Indeed, He is out to help, by restoring what would be most to His glory and our good: a thankful heart. God doesn’t need, period. But what glorifies Him is our dependence and thanks. The Giver gets the glory, as we, the recipients, bask in thankfulness at His grace given.

Dependence and thankfulness, when mixed together, also become a purifying agent of awesome power. Another group is addressed here: the wicked (v. 16-22). They break God’s commandments because they have “forgotten” Him - they treat God as if He is like them (v. 21-22).

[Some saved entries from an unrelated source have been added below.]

They can include metastable forms and reference structures, such as a clean host or a free molecule. Learned potentials proposed many of the starting structures, and made any amorphous part.

A periodic cell (Ga21HIn7O83Zn42, charge -1), relaxed in HSE06:
154
Lattice="12.4301 0 0 0 12.4301 0 0 0 12.4301" pbc="T T T"
Ga 8.147 9.518 0.149
O 0.571 4.317 0.246
Ga 3.639 8.756 0.229
Zn 5.633 11.467 0.256
Zn 3.375 1.473 0.449
Zn 6.205 6.793 0.402
O 3.501 5.169 0.849
Zn 5.154 4.085 0.852
O 5.034 9.77 0.854
O 7.527 11.089 0.931
Zn 11.382 3.424 1.106
Ga 8.83 12.357 1.185
O 4.529 0.214 1.392
Ga 1.971 4.286 1.391
Zn 11.265 8.579 1.377
O 9.366 8.982 1.385
O 11.512 6.55 1.481
Zn 9.576 5.884 1.69
O 2.834 8.159 1.734
O 0.67 9.884 1.723
O 2.522 2.606 1.78
O 10.625 12.085 1.843
O 9.691 3.899 2.052
O 5.66 6.271 2.131
O 7.932 1.141 2.18
Zn 6.026 1.017 2.305
O 5.932 3.032 2.264
Zn 7.978 3.091 2.475
Zn 0.103 11.53 2.649
O 1.713 0.158 2.712
O 12.267 2.815 2.742
Zn 5.132 9.427 2.718
In 3.56 6.458 2.754
O 1.681 5.347 2.874
Ga 1.359 1.893 3.101
Zn 0.172 6.78 3.07
Ga 1.927 9.279 3.059
Zn 3.567 12.199 3.092
O 8.454 6.556 3.232
In 9.011 8.771 3.434
O 6.899 8.957 3.401
Ga 6.466 7.133 3.516
O 11.098 8.247 3.504
O 3.506 10.297 3.583
Zn 10.658 3.247 3.676
Zn 10.215 12.352 3.768
O 1.628 7.696 4.027
O 4.577 7.808 3.998
O 5.025 0.806 4.104
In 5.278 3.156 4.24
O 0.744 10.326 4.29
O 9.783 1.688 4.45
O 7.45 3.647 4.381
O 4.125 4.858 4.397
O 12.098 0.364 4.542
Zn 2.18 4.407 4.534
O 2.21 2.521 4.597
O 9.792 10.618 4.615
O 10.502 4.615 5.042
In 8.471 5.393 5.044
Zn 3.94 9.241 5.204
O 6.625 6.516 5.26
H 8.615 8.317 5.269
In 11.519 9.284 5.251
Zn 8.139 2.126 5.39
Ga 0.871 11.761 5.447
O 7.483 0.308 5.679
Ga 5.697 0.536 5.847
Zn 11.071 1.372 5.854
O 1.004 5.077 5.883
Zn 4.94 5.84 5.932
Zn 1.584 6.949 5.867
Zn 7.134 8.425 5.962
Zn 8.707 11.309 6.121
O 5.423 2.353 6.213
O 2.13 0.272 6.323
Ga 11.814 4.429 6.293
Zn 2.04 2.198 6.466
O 5.381 8.947 6.545
O 0.137 7.971 6.554
O 2.792 9.707 6.772
O 12.313 10.84 6.795
O 12.175 2.619 6.856
O 3.305 6.459 6.869
O 8.56 2.805 7.149
O 8.631 5.921 7.053
O 10.071 0.213 7.172
In 10.378 7.32 7.266
O 7.849 9.996 7.263
O 5.09 11.97 7.285
Zn 3.142 11.534 7.421
O 3.107 3.431 7.56
O 5.604 4.952 7.622
Zn 3.953 8.179 7.604
Zn 1.039 9.346 7.561
Ga 5.009 3.24 7.767
O 11.122 5.133 7.875
Zn 6.004 10.273 7.857
Zn 9.228 4.31 8.13
Ga 8.861 1.333 8.155
Ga 2.853 5.183 8.206
Ga 11.35 11.65 8.157
Zn 7.069 6.022 8.363
Ga 11.888 2.176 8.679
O 1.328 6.141 8.755
O 0.052 0.468 8.945
O 7.602 0.426 9.009
O 6.898 7.834 9.046
In 8.639 9.265 9.031
O 10.447 10.488 9.141
O 10.128 2.264 9.248
Zn 5.188 0.085 9.282
O 5.177 2.191 9.31
Ga 12.31 5.162 9.316
O 10.034 7.776 9.409
O 3.386 8.222 9.366
O 0.747 9.091 9.42
O 3.158 11.889 9.353
O 0.459 3.424 9.533
O 8.316 5.117 9.677
O 5.451 10.097 9.766
O 3.519 4.803 9.885
Ga 1.729 7.629 9.89
Zn 3.446 10.082 9.978
Zn 11.369 9.1 10.148
Zn 1.553 0.112 10.299
Zn 3.53 2.967 10.382
Ga 5.959 8.447 10.51
Zn 7.991 11.982 10.648
O 11.495 5.798 10.748
Zn 9.669 6.381 10.678
O 8.352 10.144 10.852
Ga 6.156 2.007 10.993
O 6.05 0.166 11.13
Zn 9.614 2.128 11.143
O 2.24 1.742 11.209
Zn 0.654 2.845 11.4
O 7.775 2.791 11.352
Ga 7.714 4.654 11.368
Zn 3.539 5.936 11.434
O 1.815 6.951 11.558
O 4.646 7.584 11.614
O 2.575 9.899 11.719
O 0.433 11.763 11.723
O 9.368 0.306 11.878
O 6.059 5.106 11.883
O 7.152 8.143 11.935
O 11.349 2.166 12.049
O 4.743 2.623 11.975
O 11.901 8.893 11.971
O 8.901 5.688 12.309
Zn 0.13 6.297 12.274
Ga 0.84 10.069 12.284
Zn 11.335 0.213 12.372

A periodic cell (Ga21HIn7O83Zn42, charge +1), relaxed in r2SCAN:
154
Lattice="12.4301 0 0 0 12.4301 0 0 0 12.4301" pbc="T T T"
Ga 8.177 9.541 0.077
O 0.567 4.285 0.316
Zn 5.638 11.43 0.296
Zn 6.346 6.791 0.405
Ga 3.67 8.74 0.363
Zn 3.291 1.463 0.52
Zn 5.154 4.02 0.927
O 3.517 5.157 0.939
O 5.063 9.749 1.041
O 7.547 11.071 0.953
Zn 11.316 3.476 1.06
Ga 8.807 12.392 1.184
Zn 11.276 8.534 1.314
O 9.363 8.953 1.33
O 4.513 0.201 1.379
Ga 1.963 4.31 1.465
O 11.464 6.496 1.484
Zn 9.522 5.923 1.683
O 0.667 9.791 1.652
O 2.788 8.061 1.818
O 10.683 12.171 1.787
O 2.554 2.652 1.94
O 9.66 3.95 2.019
O 7.905 1.217 2.132
O 5.776 6.337 2.157
Zn 6.004 1.01 2.327
O 5.77 2.996 2.433
Zn 0.123 11.482 2.439
O 1.68 0.195 2.535
Zn 7.894 3.145 2.566
O 12.105 2.658 2.738
In 3.682 6.391 2.762

Relaxed surfaces of Ca2In (P63/mmc)

Miller indices refer to the conventional cell with roughly a = 5.5 Å, c = 7.1 Å. A slab's termination, or an adsorbate's site, needn't be the most stable one. Unless it was free, the lattice is the bulk crystal's, which may come from another functional.

A (11-20) slab (20 Ca and 10 In atoms), relaxed in r2SCAN with the first 6 atoms held:
30
Lattice="7.1374 0 0 0 9.6078 0 0 0 26.1141" pbc="T T F"
Ca 0 0 13.057
Ca 3.569 0 13.057
In 1.784 3.203 13.057
Ca 5.353 3.203 13.057
Ca 1.784 6.405 13.057
In 5.353 6.405 13.057
Ca 5.353 3.469 7.23
Ca 1.784 6.139 7.23
In 1.784 2.948 7.595
In 5.353 6.66 7.595
Ca 0 0 7.681
Ca 3.569 0 7.681
In 5.353 1.734 10.086
In 1.784 7.873 10.086
Ca 0 4.804 10.212
Ca 3.569 4.804 10.212
Ca 1.784 1.557 10.391
Ca 5.353 8.05 10.391
Ca 1.784 1.557 15.723
Ca 5.353 8.05 15.723
Ca 0 4.804 15.902
Ca 3.569 4.804 15.902
In 5.353 1.734 16.028
In 1.784 7.873 16.028
Ca 0 0 18.433
Ca 3.569 0 18.433
In 1.784 2.948 18.519
In 5.353 6.66 18.519
Ca 5.353 3.469 18.884
Ca 1.784 6.139 18.884

A (10-12) slab (20 Ca and 10 In atoms), relaxed in r2SCAN with the first 6 atoms held:
30
Lattice="5.547 0 0 0 11.9687 0 0 0 27.4338" pbc="T T F"
Ca 0 0.179 13.239
In 2.774 6.163 13.239
Ca 2.774 2.528 13.717
Ca 0 8.512 13.717
Ca 0 4.878 14.194
In 2.774 10.862 14.194
Ca 0 7.877 7.504
Ca 0 4.131 7.935
In 2.774 2.074 8.058
Ca 2.774 10.094 8.113
In 2.774 6.628 8.417
Ca 0 0.611 8.57
In 0 9.892 10.186
Ca 2.774 4.21 10.479
Ca 0 6.411 10.778
Ca 2.774 0.338 10.905
In 0 2.787 11.239
Ca 2.774 8.758 11.453
Ca 2.774 8.267 15.981
In 0 2.27 16.194
Ca 2.774 4.719 16.529
Ca 0 10.614 16.656
Ca 2.774 0.846 16.955
In 0 7.133 17.248
Ca 0 4.445 18.864
In 2.774 10.397 19.017
Ca 2.774 6.931 19.321
In 2.774 2.983 19.376
Ca 0 0.926 19.498
Ca 0 9.148 19.929

A (11-24) slab (28 Ca and 14 In atoms), relaxed in r2SCAN with the first 18 atoms held:
42
Lattice="9.6078 0 0 0 13.1917 0 0 0 24.0237" pbc="T T F"
Ca 1.601 0.564 10.511
In 8.006 0.564 10.511
Ca 0 3.862 10.511
In 1.601 7.16 10.511
Ca 8.006 7.16 10.511
Ca 0 10.458 10.511
Ca 4.804 1.529 12.012
Ca 3.203 4.827 12.012
In 6.405 4.827 12.012
Ca 4.804 8.125 12.012
In 3.203 11.423 12.012
Ca 6.405 11.423 12.012
In 1.601 2.495 13.512
Ca 8.006 2.495 13.512
Ca 0 5.793 13.512
Ca 1.601 9.09 13.512
In 8.006 9.09 13.512
Ca 0 12.388 13.512
Ca 0.526 1.924 7.419
Ca 9.082 8.52 7.419
In 8.353 5.289 7.809
Ca 1.845 5.46 7.794
In 1.255 11.884 7.809
Ca 7.763 12.056 7.794
Ca 5.201 6.198 8.865
Ca 4.407 12.794 8.865
Ca 6.473 2.9 9.01
Ca 3.134 9.496 9.01
In 3.271 2.936 9.143
In 6.336 9.532 9.143
In 6.336 0.123 14.881
In 3.271 6.718 14.881
Ca 3.134 0.158 15.014
Ca 6.473 6.754 15.014
Ca 5.201 3.456 15.158
Ca 4.407 10.052 15.158
Ca 1.845 4.194 16.229
In 8.353 4.366 16.215
Ca 7.763 10.79 16.229
In 1.255 10.961 16.215
Ca 9.082 1.134 16.605
Ca 0.526 7.73 16.605

A (10-11) slab (32 Ca and 16 In atoms), relaxed in r2SCAN with the first 22 atoms held:
48
Lattice="9.0394 0 0 -3.4039 10.559 0 0 0 30.9611" pbc="T T F"
Ca 5.342 4.636 11.827
Ca 3.64 9.916 11.827
In 5.342 1.722 13.156
In 3.64 7.002 13.156
Ca 2.232 3.633 13.488
Ca 0.53 8.913 13.488
In 0.823 0.265 13.82
In -0.879 5.545 13.82
Ca 8.16 2.631 15.148
Ca 6.458 7.91 15.148
Ca 5.049 4.542 15.481
Ca 3.347 9.821 15.481
Ca 3.64 1.174 15.813
Ca 1.938 6.453 15.813
In 1.938 3.539 17.141
In 0.237 8.818 17.141
Ca 0.53 0.171 17.473
Ca -1.172 5.45 17.473
In 6.458 2.082 17.805
In 4.756 7.361 17.805
Ca 4.756 4.447 19.134
Ca 3.054 9.727 19.134
Ca 2.683 0.847 7.758
Ca -1.359 7.846 8.04
Ca 0.154 3.448 8.086
In 6.758 5.099 9.185
Ca 3.842 7.127 9.184
In 5.548 10.512 9.201
Ca 5.808 1.781 9.355
In 2.995 3.743 9.577
In 1.02 9.195 9.737
Ca 0.852 6.091 10.982
Ca 2.694 0.902 11.24
Ca -2.389 8.022 11.474
Ca -0.646 2.659 11.573
Ca 3.408 1.145 19.388
Ca 1.746 6.342 19.487
Ca 0.067 2.902 19.721
Ca -1.495 8.272 19.979
In -1.662 5.169 21.224
In 8.805 0.062 21.384
Ca 5.992 2.023 21.606
In 2.848 3.851 21.76
Ca 4.554 7.236 21.777
In 1.639 9.264 21.776
Ca 2.607 0.357 22.875
Ca 0.717 6.517 22.921
Ca 0.078 2.957 23.203

A (21-32) slab (28 Ca and 14 In atoms), relaxed in r2SCAN:
42
Lattice="9.0394 0 0 -2.2316 13.0016 0 0 0 25.2691" pbc="T T F"
Ca 3.45 2.475 7.736
Ca 4.954 11.987 7.651
In 5.911 4.735 7.88
Ca 7.304 7.693 8.028
Ca 2.277 9.558 8.047
In 0.277 1.25 8.413
In 2.189 12.673 9.124
Ca 0.423 4.401 9.232
Ca 3.609 6.474 9.158
Ca -0.676 11.074 9.419
Ca 6.416 2.236 9.624
In 5.191 9.358 9.699
In 0.634 7.77 10.331
Ca 2.057 1.39 10.895
Ca 6.779 5.784 10.939
Ca 5.677 12.331 11.147
In 3.807 4.073 11.194
Ca 2.387 10.46 11.39
In 8.24 2.763 12.178
Ca 7.124 9.211 12.462
Ca 5.106 0.876 12.635
Ca 3.99 7.377 12.635
Ca 0.856 5.543 12.807
In -0.259 11.991 13.092
Ca 5.593 4.295 13.879
Ca 2.303 2.423 14.122
In 4.173 10.681 14.075
Ca 1.201 8.97 14.33
Ca 8.155 0.363 14.374
In 7.346 6.985 14.938
In 2.789 5.396 15.571
Ca 1.564 12.518 15.646
Ca -0.383 3.68 15.85
Ca -1.482 10.354 16.037
In 5.792 2.081 16.146
Ca 4.371 8.28 16.111
In 0.895 0.502 16.856
Ca 5.703 5.196 17.222
Ca 0.676 7.061 17.241
In 2.069 10.02 17.389
Ca 4.53 12.28 17.533
Ca 3.026 2.767 17.618

A (11-21) slab (40 Ca and 20 In atoms), relaxed in r2SCAN with the first 22 atoms held:
60
Lattice="9.0394 0 0 1.1724 16.2774 0 0 0 27.946" pbc="T T F"
Ca 7.631 4.665 12.034
In 9.333 7.377 12.034
Ca 3.697 12.803 12.034
In 5.399 15.516 12.034
Ca 7.337 1.068 12.68
Ca 3.404 9.206 12.68
In 1.409 2.897 13.327
Ca 3.111 5.61 13.327
In 6.515 11.035 13.327
Ca 8.217 13.748 13.327
Ca 6.222 7.439 13.973
Ca 2.288 15.577 13.973
Ca 4.227 1.129 14.619
In 5.929 3.842 14.619
Ca 9.333 9.268 14.619
In 1.995 11.981 14.619
Ca 9.039 5.671 15.266
Ca 5.106 13.81 15.266
Ca 8.746 2.074 15.912
In 3.111 7.5 15.912
Ca 4.813 10.213 15.912
In 8.217 15.639 15.912
Ca 0.559 1.395 7.439
Ca 5.173 3.868 8.185
Ca 1.069 12.2 8.17
In 3.44 1.332 8.678
In 8.797 9.386 8.791
Ca 3.838 14.524 8.913
Ca 7.863 6.324 8.965
Ca 2.565 7.987 9.334
Ca 6.311 0.017 9.355
In 7.858 2.875 9.526
In 3.711 11.014 9.524
Ca 1.744 4.319 10.122
Ca 6.792 12.542 10.167
In 4.853 6.083 10.638
In 9.868 14.271 10.579
Ca 6.286 9.038 10.701
Ca 1.26 0.843 10.865
Ca 4.517 2.742 11.488
Ca 9.604 10.924 11.515
Ca 7.945 12.092 16.431
Ca 2.821 3.997 16.457
Ca 6.077 5.895 17.081
Ca 2.224 13.979 17.245
In 2.485 0.656 17.308
In 7.682 8.745 17.366
Ca 5.594 2.419 17.824
Ca 1.718 10.474 17.779
In 8.519 3.864 18.42
In 4.799 12.002 18.422
Ca 1.027 6.722 18.591
Ca 5.945 15.029 18.612
Ca 8.514 0.415 18.981
Ca 4.672 8.492 19.032
In 8.752 13.63 19.155
In 3.897 5.407 19.268
Ca 2.164 2.871 19.761
Ca 7.441 10.816 19.776
Ca 6.779 5.344 20.507

A (21-31) slab (24 Ca and 12 In atoms), relaxed in r2SCAN with the first 15 atoms held:
36
Lattice="9.0394 0 0 0.5296 11.957 0 0 0 25.4313" pbc="T T F"
Ca 4.227 1.721 10.883
Ca 5.049 10.027 11.029
Ca 5.342 6.376 11.176
In 7.044 3.727 11.762
Ca 7.337 0.075 11.909
In 8.16 8.381 12.056
Ca 0.823 5.732 12.642
Ca 1.116 2.081 12.789
Ca 1.938 10.386 12.936
In 3.64 7.738 13.522
Ca 3.934 4.086 13.669
In 4.227 0.435 13.815
Ca 6.458 9.743 14.402
Ca 6.751 6.092 14.549
Ca 7.044 2.44 14.695
Ca 4.339 10.346 7.611
Ca 2.66 1.855 7.802
In 5.786 0.816 8.352
Ca 5.301 4.294 8.444
In 5.928 7.773 8.535
Ca 8.255 10.094 8.801
Ca 8.567 2.174 9.412
Ca 8.471 5.945 9.391
In 2.1 11.461 9.841
In 2.324 4.341 10.052
Ca 2.374 7.937 10.09
In 9.269 11.551 15.264
In 0.547 4.624 15.523
Ca 9.352 8.139 15.587
Ca 3.397 10.08 16.128
Ca 1.861 1.836 16.327
Ca 3.4 5.992 16.609
In 4.777 3.01 16.743
In 5.909 8.089 17.009
Ca 6.634 11.935 17.166
Ca 7.211 4.898 17.731

A (11-22) slab (20 Ca and 10 In atoms), relaxed in r2SCAN:
30
Lattice="9.0394 0 0 0 9.6078 0 0 0 25.9696" pbc="T T F"
Ca 8.812 0.732 7.612
Ca 2.051 6.138 8.658
Ca 6.158 7.853 8.695
In 6.016 1.412 8.888
In 1.546 3.029 8.986
Ca 7.517 4.436 9.498
Ca 2.895 0.116 9.594
In 8.925 7.846 10.421
Ca 4.277 3.381 10.754
In 4.327 6.587 10.907
Ca 8.861 1.459 11.056
Ca 5.63 0.041 11.788
Ca 1.102 4.852 11.904
In 2.525 1.802 12.985
In 7.044 3.205 12.985
Ca 7.044 6.43 12.985
Ca 2.525 8.139 12.985
Ca 3.947 4.852 14.066
Ca 8.459 0.041 14.182
Ca 5.228 1.459 14.914
In 0.722 6.587 15.063
Ca 0.772 3.381 15.215
In 5.164 7.846 15.548
Ca 2.154 0.116 16.375
Ca 6.572 4.436 16.471
In 3.503 3.029 16.983
In 8.073 1.412 17.082
Ca 2.999 6.138 17.311
Ca 7.931 7.853 17.275
Ca 5.277 0.732 18.357

A (10-10) slab (24 Ca and 12 In atoms), relaxed in r2SCAN with the first 16 atoms held:
36
Lattice="7.1374 0 0 0 11.0941 0 0 0 29.4316" pbc="T T F"
Ca 0 2.774 12.314
Ca 3.569 2.774 12.314
Ca 0 8.321 12.314
Ca 3.569 8.321 12.314
Ca 1.784 0 13.915
In 5.353 0 13.915
Ca 1.784 5.547 13.915
In 5.353 5.547 13.915
In 1.784 2.774 15.516
Ca 5.353 2.774 15.516
In 1.784 8.321 15.516
Ca 5.353 8.321 15.516
Ca 0 0 17.118
Ca 3.569 0 17.118
Ca 0 5.547 17.118
Ca 3.569 5.547 17.118
Ca 3.77 0 7.84
Ca 3.77 5.547 7.84
Ca 1.217 2.774 8.969
Ca 1.217 8.321 8.969
In 4.818 2.774 9.176
In 4.818 8.321 9.176
In 1.961 0 10.654
Ca 5.729 0 10.671
In 1.961 5.547 10.654
Ca 5.729 5.547 10.671
Ca 2.16 2.774 18.761
In 5.53 2.774 18.778
Ca 2.16 8.321 18.761
In 5.53 8.321 18.778
In 1.249 0 20.256
In 1.249 5.547 20.256
Ca 4.785 0 20.463
Ca 4.785 5.547 20.463
Ca 0.201 2.774 21.592
Ca 0.201 8.321 21.592

A (11-23) slab (48 Ca and 24 In atoms), relaxed in r2SCAN with the first 26 atoms held:
72
Lattice="11.9687 0 0 4.2562 17.5998 0 0 0 25.8547" pbc="T T F"
Ca 4.256 7.11 11.122
Ca 12.369 15.91 11.122
Ca 1.907 4.332 11.573
In 12.59 7.265 11.573
Ca 10.019 13.132 11.573
In 8.734 16.065 11.573
Ca 10.241 4.488 12.024
Ca 6.384 13.287 12.024
In 7.891 1.71 12.476
Ca 6.606 4.643 12.476
In 4.035 10.51 12.476
Ca 14.718 13.443 12.476
Ca 4.256 1.865 12.927
Ca 12.369 10.665 12.927
In 0.621 2.021 13.379
Ca 10.019 7.887 13.379
In 8.734 10.82 13.379
Ca 6.163 16.687 13.379
Ca 6.384 8.043 13.83
Ca 14.497 16.843 13.83
In 4.035 5.265 14.282
Ca 2.749 8.198 14.282
In 12.147 14.065 14.282
Ca 10.862 16.998 14.282
Ca 12.369 5.42 14.733
Ca 8.512 14.22 14.733
Ca 11.152 1.042 7.266
Ca 14.326 14.934 8.244
Ca 2.398 5.568 8.307
Ca 6.308 6.23 8.345
Ca 10.468 14.573 8.34
In 12.64 17.526 8.287
In 4.614 8.895 8.446
Ca 10.679 6.424 9.044
Ca 6.699 15.355 8.994
In 11.803 3.525 9.076
Ca 8.256 3.211 9.19
In 7.909 12.459 9.169
Ca 4.363 12.089 9.259
Ca 5.747 0.755 9.79
Ca 13.822 9.568 9.773
In 4.68 3.794 9.894
In 12.719 12.582 9.881
Ca 2.037 1.227 10.042
Ca 10.117 9.985 10.056
Ca 10.548 1.072 10.815
In 8.096 7.002 10.816
Ca 6.699 9.88 10.762
In 4.131 15.782 10.775
In 8.529 5.529 15.039
Ca 6.077 11.458 15.039
Ca 9.926 2.65 15.092
In 4.782 14.348 15.08
Ca 6.508 2.545 15.799
Ca 14.588 11.303 15.813
In 11.945 8.736 15.961
In 8.162 17.548 15.973
Ca 2.803 2.962 16.081
Ca 10.878 11.776 16.065
Ca 0.294 0.441 16.596
In 8.716 0.071 16.686
Ca 8.369 9.319 16.664
Ca 5.946 6.106 16.811
In 4.822 9.005 16.779
Ca 14.182 14.775 16.861
In 12.011 3.635 17.409
Ca 10.317 6.3 17.51
Ca 2.258 6.962 17.548
Ca 10.414 15.557 17.515
In 8.241 12.604 17.567
Ca 6.555 15.196 17.611
Ca 5.473 11.488 18.589

A (0001) slab (8 Ca and 4 In atoms), relaxed in r2SCAN with the first 6 atoms held:
12
Lattice="5.547 0 0 -2.7735 4.8039 0 0 0 27.5104" pbc="T T F"
In 2.774 1.601 11.079
Ca 0 3.203 11.079
Ca 0 0 12.863
Ca 2.774 1.601 14.647
In 0 3.203 14.647
Ca 0 0 16.432
Ca 2.774 1.601 7.311
In 0 3.203 7.915
Ca 0 0 9.103
Ca 0 3.203 17.96
In 2.774 1.601 18.477
Ca 0 0 19.97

The way the “faithful ones” keep from becoming the “the wicked” is not by achieving perfection, or lowering their standards, or by trying harder. None of us have the right in ourselves to “recite [his] statutes or take [his] covenant on [our] lips” (v. 16). Only as we “offer thanksgiving” as our sacrifice do we glorify God. And only those who “offer thanksgiving” as their primary sacrifice to God are able to “rightly order [their] way” (v. 23). They always go together.

It is no coincidence that Paul talks of thankfulness this way in Eph. 5, especially v. 4. What lust or immorality lies in your heart? God promises you: no matter how dark or entrenched it may be, it cannot withstand the purifying power of thankfulness to God.

Crucial: thankfulness is fueled by faith, in two directions. It looks back to the cross - “Out of Zion, the perfection of beauty” (v. 2). But faith also looks forward in time, with thanks: “. . . call upon me in the day of trouble; I will deliver you, and you shall glorify me” (v. 15).